Actually, I feel a bit drunk, certainly after the third beer. These are 340ml bottles - I have had less to drink the whole trip so far than on pretty much any single flight of my last holiday - but the tiredness, altitude, and lack of food are all conspiring like a posse of illuminati IMF Bilderbergers to weaken my mind and body. I decide to forego a fourth, and also that it's too late to order food in the bar, and walk back to stop 12. While waiting for the late bus I watch a team of breakdancers breakdancing without music.

The last stop between Braamfontein and Park is Constitution Hill, full of prisons and brutalist architecture, and an eternal flame of democracy.

At Park, I'd spotted in the morning "King of Pies" and since I was so hungry, resolved to go there. But then I remembered the Gautrain being a bit shit, timewise, and that you can't eat or drink on it. So fuck it, down i went and sure enough, a ten minute wait there followed by a 15 minute wait at Sandton.

This whole time, I've been without communication. In most countries I've been to this year I could find wifi, or even use free data roaming. In South Africa I couldn't even send text messages. I could receive them, but not reply. And as I arrived back at OR Tambo airport I got one from Ian, asking if I'd made it safely to SA.

As it happens, I got back to the airport exactly 3 hours before my flight, which was exactly what I wanted. I was yet to checkin - more code share grief - so set off to find the desks. Now, in the morning I had arrived at terminal B, so that's where I headed. The BA desks were easy to find, and they turned me away. Apparently these were for BA's domestic South African flights only, and for London I had to return to terminal A. Groundhog Day from Orly. Sigh.

At the proper BA desk I'm shunted for no reason to the business class desk despite not wielding my card. I ask if it's possible to buy an upgrade, because I quite fancied a bit more space and I know someone else on this ticket got offered premium economy for £125, business class for £749. She says, yes, upgrades are available - for 9999 rand, I've no currency converter but some arithmetic using the figure Chris had told me in the morning led me to believe this was about £560-600. And that's just for upgrading to premium economy? Yes. Right, well bollocks to that then.

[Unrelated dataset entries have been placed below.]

Calculations on monoclinic AgBO$_2$ in Cc, #9 with G0W0+BSE yield an E$_b$^exc of the direct-exciton ground state of 0.622 eV and an index of refraction at 589 nm (excitons included) of 1.907.

Experiment gives V2O4 (α, P21/c) a formation enthalpy of -341.1 kcal/mol (298 K). With RPA@r²SCAN, we obtain for cubic VO$_2$ in Fm-3m, #225 an E$_{form}$ of -2.2 eV per atom.

With HSE06 hybrid DFT, we obtain for tetragonal ordered Mg$_{0.6}$Cd$_{0.4}$Se in I-4m2, #119 a softest optical mode frequency at q = 0 (negative if unstable) of 41.17 1/cm.

Calculations on trigonal Zr$_2$Cu$_4$ZnAl in P-3m1, #164 with PET-OMat-S (machine-learned potential) yield an elastic tensor component C$_{44}$ of 54.65 GPa, a polycrystalline Poisson's ratio ν (Hill average) of 0.301, a v$_L$ (polycrystal) of 5.272 km s⁻¹, a polycrystalline shear wave velocity of 2.812 km s⁻¹ and a Debye temperature Θ$_D$ from the average sound velocity of 375.5 K.

With PET-MAD-S 1.6 (machine-learned potential), we obtain for rhombohedral Sc$_2$SiTe in R3m, #160 a bulk modulus K of 62 GPa.

With r2SCAN meta-GGA, we obtain for rhombohedral Mo$_2$CrMn$_3$ in R-3m, #166 (under biaxial strain of -0.5% in the (0001) plane) a cell parameter a of 4.714 Å, a lattice parameter c of 11.46 Å, a mass density of 9.229 g/cm³, a mean NN distance of 2.476 Å, a shortest bond length from Cr to its first coordination sphere of 2.346 Å and a longest Cr bond length in the first coordination shell of 2.346 Å.

With r2SCAN meta-GGA, we obtain for orthorhombic Ta$_2$O$_5$ in Pmmn, #59 (under biaxial strain of -2% in the (001) plane) an energy difference ΔE with respect to the unstrained lattice of 17.30 meV/atom and an average in-plane stress (σ$_{xx}$ + σ$_{yy}$)/2 (tensile > 0) of -9.937 GPa.

Calculations on tetragonal scheelite BiVO$_4$ in I4$_1$/a, #88 ((110) in-plane biaxial strain of +3%, no out-of-plane cell relaxation) with optB88-vdW yield a calculated band gap of 2.3 eV.

Calculations on orthorhombic ZrTaGa in Imma, #74 with r²SCAN+SOC yield an E$_{form}$ of -0.4 eV per atom.

Calculations on orthorhombic RbInSe in Cmcm, #63 (+1% [010] uniaxial strain) with HSE06 hybrid DFT yield a calculated E$_g$^dir of 0.394 eV, an energy difference ΔE with respect to the unstrained lattice of 0.490 meV/atom and a tension-positive uniaxial stress of 0.378 GPa.

With rVV10+SOC, we obtain for tetragonal Ba$_2$HfS$_2$Se$_2$ in I4/mmm, #139 (under biaxial strain of -1.2% in the (001) plane) a calculated E$_g$^dir of 0.581 eV.

With r2SCAN meta-GGA, we obtain for Cd2WMoN4 in P-6m2 a mass density of 10.21 g/cm³, a mean NN distance of 2.200 Å, a cell parameter a of 2.973 Å, a lattice parameter c of 11.91 Å and a ⟨d$_{NN}$⟩ (Cd site, 6-fold coordination) of 2.434 Å.

Calculations on SrAg2PbCl6 in R-3 with r2SCAN meta-GGA yield a static dielectric constant ε$_0$ of 11.

With DFT (PBEsol), we obtain for tetragonal AcAgOSe in P4/nmm, #129 (under biaxial strain of +0.5% in the (110) plane) a calculated E$_g$^dir of 0.945 eV.

Calculations on TiCu2Ga in P4/mmm with HSEsol (remark: doubtful: it relaxed to a cell whose proportions differ from the given one's by over 8%) yield a calculated band gap of 0.0 eV.

In the lab, unstrained CdAs2 (I4122) shows a band gap of 1.0 eV (298 K). Calculations on tetragonal CdAs$_2$ in I4$_1$22, #98 (+0.8% [001] uniaxial strain) with r²SCAN50 yield a calculated band gap of 3.1 eV.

I'm given my boarding passes all the way to Madrid, reminding me that my connection at Heathrow is tight as fuck. Immigration and security are a chaotic mess and boarding for my 1905 flight starts at 1805 - it is, after all, an A380 - so I eventually make it into the BA lounge at about 1720, way later than I wanted. I'd noted that somehow my BA Executive Club number had disappeared from the booking so once again played the "this card gets me in, that card earns me miles" game at reception.

Oh, a shower and change of clothes. How great did that feel. I was surprisingly not smelling that much anyway, but nonetheless felt so so much better after using the facilities.  The shower unit itself was great, with about 8 nozzles at various places as well as the main head. I felt pretty invigorated afterwards and realised that my earlier feeling of dread towards this flight - for fucks sake, back to back overnights in economy! - had been replaced by anticipation. I was looking forwards to it!

The good mood was temporary as I stressed myself out in the lounge. Found a seat and grabbed a plate full of food, and a beer, and set to work blogging. The wifi was frustratingly unreliable, booting me off every 30 seconds or so on both iPhone and iPad. I'd spent the whole day offline and incommunicado and wanted to at least reply to Ian, as well as post to here, and I just about fitted it in (between extra trips to the free buffet and fridge) - plus the stupid AFC Wimbledon result came through - before boarding was announced.

The gate was very close and boarding was already in full swing. I walked on and was a bit disappointed that you board directly to the correct deck. It's a beatiful double decker beast, the A380, though won't ever be as pretty as the 747, but you don't go upstairs (or downstairs). In fact, I didn't even see a stairwell.

Again I'd picked a seat in a double rather than triple section, back in row 82. A window seat with extra storage cabinets at my side, I plonked in, my seatmate this time being a young lad with no mobility problems. Maybe I'd be able to have a piss on this flight?